Related papers: FOCUS: Fairness via Agent-Awareness for Federated Learning on Heterogeneous Data

FOCUS: Fairness via Agent-Awareness for Federated Learning on Heterogeneous Data

URL: http://arxiv.org/abs/2207.10265v4
Date: Thu, 16 Nov 2023 02:37:34 GMT
Title: FOCUS: Fairness via Agent-Awareness for Federated Learning on Heterogeneous Data
Authors: Wenda Chu, Chulin Xie, Boxin Wang, Linyi Li, Lang Yin, Arash Nourian, Han Zhao, Bo Li
Abstract summary: Federated learning (FL) allows agents to jointly train a global model without sharing their local data. We propose a formal FL fairness definition, fairness via agent-awareness (FAA), which takes different contributions of heterogeneous agents into account. We also propose a fair FL training algorithm based on agent clustering (FOCUS) to achieve fairness in FL measured by FAA.
Score: 31.611582207768464
License: http://arxiv.org/licenses/nonexclusive-distrib/1.0/
Abstract: Federated learning (FL) allows agents to jointly train a global model without sharing their local data.

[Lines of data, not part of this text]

Calculated properties

DFT-r2SCAN predicts that Ba1 O11 V6 [No. 194] has a formation energy of -2.8 eV per atom. r2SCAN+rVV10 gives Cr2OSe2 [I4/mmm] a calculated smallest direct gap of 0.49 eV. r2SCAN+rVV10 gives CsTaS3 [P63mc] a crystal density of 4.96 g cm⁻³, a ΔE vs. competing phases of 13 meV atom⁻¹ and an E_coh per atom of 5.03 eV per atom. DFT-r2SCAN predicts that Au2 Cu5 O8 [No. 71] has a crystal density of 6.99 g cm⁻³, a ΔE vs. competing phases of 58 meV atom⁻¹, an E_coh per atom of 3.78 eV per atom and a DOS at the Fermi level of 0.10 per eV per atom. r2SCAN+rVV10 gives Ag2 Hf1 K2 Te4 [No. 21] a calculated Eg of 1.6 eV. DFT-r2SCAN gives As2 B1 Ni3 Pd3 [No. 189] a rigidity modulus of 63 GPa and a modulus of elasticity of 169 GPa. DFT-r2SCAN predicts that Al1 Ga1 Te4 Zn1 [No. 82] has an electronic dielectric permittivity εel (r2SCAN meta-GGA) of 8.28. DFT-PBEsol gives CoRh [Pmmn] a crystal density of 11.01 g cm⁻³ and a DOS at the Fermi level of 1.30 per eV per atom. DFT-r2SCAN predicts that Bi3 F2 K1 O4 [No. 8] has a formation energy of -1.7 eV per atom. DFT-r2SCAN predicts that Ga1 Mn1 O5 Sr2 [No. 36] has a magnetic moment of 0.0 μB per atom. DFT-r2SCAN gives Ga1 La1 Mn6 Sn5 [No. 160] an atomic volume of 21 Å3/atom. DFT-r2SCAN gives Sc3ZrSi8 [Pmm2] a formation energy of -0.6 eV per atom. DFT-r2SCAN gives Ag1 Ga2 Li1 Te4 [No. 82] an atomic volume of 30 Å3/atom. HSEsol gives Rb1 S3 Ta1 [No. 194] a calculated Eg of 0.0 eV. DFT-HSE06 predicts that As5 Br21 Pd3 [No. 2] has a calculated Eg of 2.3 eV. DFT-r2SCAN predicts that B1 F4 Na1 [No. 88] has a formation energy of -3.2 eV per atom. Measurements on B1 F4 Na1 (Cmcm) find a formation enthalpy of -1844.7 kJ/mol (298 K).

{"compound": "Ag2BrCl", "space_group": "#123", "method": "RPBE", "remark": "doubtful: it includes the strain energy of another functional's geometry", "energy of mixing from AgBr and AgCl in the Fm-3m structure [meV/atom]": 2.884}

DFT results

LDA predicts that ScZrCoZn (P4mm) has a calculated band gap of 0.0 eV.

r2SCAN predicts that hexagonal hafnium diboride ((10$\bar{1}$0) in-plane biaxial strain of +1.5%) has a volume of 10 Å³/atom. When unstrained HfB2 (P6/mmm) is measured, the volume is 9.90 Å³/atom (diffraction).

PBEsol gives Al3BSbAs3 (Amm2) a hole mass (harmonic mean over directions) of 0.224 m_e, a shear modulus (Hill average) of 44.93 GPa, a Young's modulus (Hill average) of 112.6 GPa, a highest zone-centre vibration of the computed cell of 541.6 cm⁻¹, an energy of mixing from Al3BSb4 and Al3BAs4 in the Amm2 structure of -46.64 meV/atom and a Poisson's ratio (Hill average) of 0.253.

HSE06 gives ScCuSe2 (R-3m) an energy of formation of -1.3 eV/atom.

r2SCAN predicts that BaTiMnSb$_2$O (Pmmm) has an energy of formation of -1.3 eV/atom.

PBEsol gives Sc$_2$InAl$_3$N$_6$ (P3m1) a calculated band gap of 1.2 eV.

PBEsol predicts that AlCu (Cm) has an electron-phonon coupling constant λ of 0.226 and an electrons' mean free path at 300 K of 19.28 nm.

PBEsol gives TaNb$_5$Cd$_3$Ag (Amm2) a volume of 18 Å³/atom.

r2SCAN+SOC gives Cd$_4$Cu (I4/mmm) a density of states within about 0.2 eV of the Fermi level of 0.330 states/eV per atom.

PBEsol gives Ti2Ga (P63/mmc) a density of states within about 0.2 eV of the Fermi level of 1.152 states/eV per atom, a shear modulus (Hill average) of 69.28 GPa, a Young's modulus (Hill average) of 176.7 GPa, an elastic constant C11 of 230.0 GPa, an elastic constant C12 of 114.1 GPa and an elastic constant C13 of 63.75 GPa.

DD-RSH-CAM gives Sn$_2$Pb$_2$S$_2$TeSe (Pm) (-1.2% uniaxial strain parallel to [100]) a calculated band gap of 1.0 eV.

MACE-MPA-0 (machine-learned potential) gives Ag2Zn5Al (I4/mmm) an elastic constant C44 of 14.31 GPa, a Poisson's ratio (Hill average) of 0.396, a longitudinal speed of sound in a polycrystal of 3.533 km/s, a transverse speed of sound in a polycrystal of 1.465 km/s and an elastic Debye temperature of 197.5 K.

However, due to the heterogeneous nature of local data, it is challenging to optimize or even define fairness of the trained global model for the agents. For instance, existing work usually considers accuracy equity as fairness for different agents in FL, which is limited, especially under the heterogeneous setting, since it is intuitively "unfair" to enforce agents with high-quality data to achieve similar accuracy to those who contribute low-quality data, which may discourage the agents from participating in FL. In this work, we propose a formal FL fairness definition, fairness via agent-awareness (FAA), which takes different contributions of heterogeneous agents into account. Under FAA, the performance of agents with high-quality data will not be sacrificed just due to the existence of large amounts of agents with low-quality data. In addition, we propose a fair FL training algorithm based on agent clustering (FOCUS) to achieve fairness in FL measured by FAA. Theoretically, we prove the convergence and optimality of FOCUS under mild conditions for linear and general convex loss functions with bounded smoothness. We also prove that FOCUS always achieves higher fairness in terms of FAA compared with standard FedAvg under both linear and general convex loss functions. Empirically, we show that on four FL datasets, including synthetic data, images, and texts, FOCUS achieves significantly higher fairness in terms of FAA while maintaining competitive prediction accuracy compared with FedAvg and state-of-the-art fair FL algorithms.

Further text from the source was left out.